On Sun, 2007-06-24 at 18:13 -0400, Tim Boyer wrote:
I'm running 2.0.0, and the docs say that
The sender can specify the timezone of the messages. If the incoming message includes a timezone it is associated with the message. Otherwise, the local timezone is assumed.
I'm not specifying any timezone, but I'm seeing a bunch of messages stamped UTC mixed in with EDT, which makes the log a bit... weird:
Jun 24 21:38:01 tolstoy.denmantire.com sshd[7949]: Connection closed by 192.168 Jun 24 17:40:01 tolstoy.denmantire.com crond[7987]: (root) CMD (/usr/lib/sa/sa1 Jun 24 21:43:01 tolstoy.denmantire.com sshd[7994]: Connection closed by 192.168 Jun 24 17:44:34 tolstoy.denmantire.com syslog-ng[11618]: Log statistics; droppe Jun 24 21:48:02 tolstoy.denmantire.com sshd[8036]: Connection closed by 192.168 Jun 24 17:50:01 tolstoy.denmantire.com crond[8082]: (root) CMD (/usr/lib/sa/sa1 Jun 24 21:53:03 tolstoy.denmantire.com sshd[8107]: Connection closed by 192.168
This is probably an SSHD bug as someone else already pointed out.

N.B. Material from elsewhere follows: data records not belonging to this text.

DFT results

1. Sc$_{2}$S$_{2}$Se (Immm, no. 71): r2SCAN V/N 22.8 Å³ per atom
2. WNbCN (I4$_{1}$md, no. 109): r²SCAN+SOC V/N 10.8 Å³ per atom
3. W$_{2}$VNb (P4/mmm, no. 123): HSE12 V/N 15.5 Å³ per atom
4. Zr$_{2}$CN$_{4}$ (P-3m1, no. 164): r²SCAN+SOC V/N 12.6 Å³ per atom
5. CoRhBaP$_{2}$ (I-4m2, no. 119): HSE06 V/N 18.3 Å³ per atom
6. ScGa$_{5}$InP$_{7}$ (R3m, no. 160): r2SCAN V/N 21.8 Å³ per atom
7. NiAs-type AlP (P63/mmc): LDA V/N 15.6 Å³ per atom
8. Zn$_{4}$Ca (I4/mmm, no. 139): r2SCAN V/N 18.5 Å³ per atom
9. Pb$_{4}$SeS$_{2}$Te (Pmmm, no. 47): HSE06 V/N 29.5 Å³ per atom
10. NiZrO3 (R-3), +1% biaxial strain in the (10-10) plane: rigid-ion Morse (force field) V/N 11.9 Å³ per atom
11. zinc blende BP, -1.2% strain applied along the [001] axis: GFN1-xTB (tight binding) V/N 11.9 Å³ per atom; vs expt.: unstrained BP (F-43m): volume = 11.68 Å³/atom (diffraction)
12. Al$_{5}$Cu$_{2}$Ru$_{3}$ (P4/mmm, no. 123): rSCAN V/N 13.2 Å³ per atom
13. Hg$_{5}$CdSe$_{2}$Te$_{4}$ (Cm, no. 8), 3 GPa: PBEsol V/N 30.6 Å³ per atom
14. InBiO$_{3}$ (Pna2$_{1}$, no. 33): r2SCAN V/N 14.1 Å³ per atom; vs expt.: volume = 13.99 Å³/atom (diffraction)
15. Ga$_{2}$CuNaO$_{4}$ (P-6m2, no. 187): PBEsol V/N 11.6 Å³ per atom
16. GaAlSrPo$_{4}$ (I222, no. 23): PBEsol V/N 34.2 Å³ per atom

So just to test, I did this:
TZ="UTC+23:56" logger "Look I'm logging from yesterday"
and sure enough, it logged it as yesterday.
Yes, that message still did not contain a timezone, as logger does not send it. Specifying the local timezone for logger only changed it the timestamp as it was sent to syslog-ng.
So I tried to explicitly set the time zones:
options { send_time_zone(-04:00); recv_time_zone(-04:00);
destination dtolstoy_all { file("/var/log/tolstoy.log" owner(root) group(hobbit) perm(0640) time_zone(-04:00));
Restarted syslog-ng, and:
Jun 24 17:09:00 tolstoy.denmantire.com syslog-ng: syslog-ng startup succeeded Jun 23 21:13:09 tolstoy.denmantire.com tim: Look I'm logging from yesterday
The timezone conversions that you specified (all incoming messages treated as -04:00 and then converted to -04:00 as written out), is a noop.
I don't understand why it's not logging as local time without me having to do anything. And I _really_ don't understand why the explicit instructions don't work.
Pounters in the the right direction appreciated...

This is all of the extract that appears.